How to read multiple line elements in Spark , where each record of log is starting with yyyy-MM-dd format and each record of log is multi-line?

Question

I have implemented below logic in scala so far for this :

val hadoopConf = new Configuration(sc.hadoopConfiguration); 
    //hadoopConf.set("textinputformat.record.delimiter", "2016-")
    hadoopConf.set("textinputformat.record.delimiter", "^([0-9]{4}.*)")

    val accessLogs = sc.newAPIHadoopFile("/user/root/sample.log", classOf[TextInputFormat], classOf[LongWritable], classOf[Text], hadoopConf).map(x=>x._2.toString)

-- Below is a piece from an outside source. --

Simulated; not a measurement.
{"formula": "La7Rh2Ge2", "space_group": "Imm2", "property": "electric field gradients and quadrupole couplings", "method": {"name": "r²SCAN", "program": "dft", "known_error": "In our tests on 74 crystals, none a known magnet or with a U, 83 quadrupole couplings lay typically 10% from the measured ones, but small ones can be far off, and in four salts with nearly degenerate d orbitals Fe's Mössbauer splittings were mostly 1.6 to 3 times too large."}, "notes": ["The gradients are for atoms at rest. Vzz is the tensor's principal value of largest size. A coupling is the size of eQVzz/h, for the isotope's tabulated quadrupole moment Q (Stone, IAEA, INDC(NDS)-0833, 2021). A site's number counts its element's sites in the structure's order.", "The gradients are those of the magnetic state, whose order, uneven filling of the orbitals or slight distortion can give a site a gradient or an asymmetry that the structure's symmetry forbids. Where it makes a site's atoms differ, the largest is given. An NQR line leaves out the hyperfine field of that order, which would split it."], "caution": "Some of these results are doubtful; see the notes after them.", "structure": {"cell": {"a": 4.437, "b": 14.533, "c": 9.855}, "sites": [["La", "2a", 0, 0, 0], ["La", "4d", 0, 0.1087, 0.4113], ["La", "4d", 0, 0.3199, 0.6496], ["La", "4d", 0, 0.3708, 0.2309], ["Rh", "2a", 0, 0, 0.6733], ["Rh", "2b", 0, 0.5, 0.7078], ["Ge", "4d", 0, 0.2295, 0.9428]], "relaxed_in": "r²SCAN", "starting_structure": "a calculated one from the Alexandria database"}, "values": {"sites": {"La1": {"Vzz_1e21_V_per_m2": 7.28, "asymmetry": 0.68, "Vzz_axis": "along a", "isotope": "139La", "quadrupole_coupling_size_MHz": 36.3, "highest_NQR_line_MHz": 7.38}, "La2": {"Vzz_1e21_V_per_m2": -9.1, "asymmetry": 0.9, "Vzz_axis": "along a", "isotope": "139La", "quadrupole_coupling_size_MHz": 45.3, "highest_NQR_line_MHz": 8.87}, "La3": {"Vzz_1e21_V_per_m2": 17.3, "asymmetry": 0.42, "Vzz_axis": "along b (towards a neighbouring Rh)", "isotope": "139La", "quadrupole_coupling_size_MHz": 86.3, "highest_NQR_line_MHz": 18.2}, "La4": {"Vzz_1e21_V_per_m2": 9.48, "asymmetry": 0.03, "Vzz_axis": "at 71° to its shortest bond (to Rh)", "isotope": "139La", "quadrupole_coupling_size_MHz": 47.2, "highest_NQR_line_MHz": 10.1}, "Rh1": {"Vzz_1e21_V_per_m2": 3.99, "asymmetry": 0.86}, "Rh2": {"Vzz_1e21_V_per_m2": 17.3, "asymmetry": 0.13}, "Ge": {"Vzz_1e21_V_per_m2": 4.35, "asymmetry": 0.67, "isotope": "73Ge", "quadrupole_coupling_size_MHz": 20.6, "highest_NQR_line_MHz": 3.3}}}, "ground_state": {"method": "r²SCAN", "program": "dft", "energy_above_hull_meV_per_atom": 83, "magnetic_order": "ferromagnetic", "kind_of_order_is_decided_in_this_method": false}, "notes_on_the_results": {"notes": ["At Rh1, Rh2 and Ge, a coarser mesh of k-points may change the gradient by up to a quarter, or by 0.04 × 10²¹ V/m² where it is small.", "Where the asymmetry is near 1, Vzz's sign and axis say little.", "The remaining notes are on the crystal's structure and ground state.", "The magnetic order is undecided, since a rougher run with opposed spins, which are slight within the atomic spheres, ended near or below parallel spins and wasn't followed up. DFT often gives a metal weak moments that the real one lacks, so this one's may not be real."]}, "run_times": {"this_property": ["r²SCAN single point with electric field gradients, 2 runs (11 atoms, spin-polarised): 3.1 min (288 k-points) and 4.0 min (675 k-points) on 16 vCPUs (Intel Xeon)."]}}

I want to put regex to recognize the if line started with date format then treat it as a new record else continue to add lines in old record.

But this is not working. If i am passing date manually then its working fine. Below is the same code like this i want to put the regex:

//hadoopConf.set("textinputformat.record.delimiter", "2016-")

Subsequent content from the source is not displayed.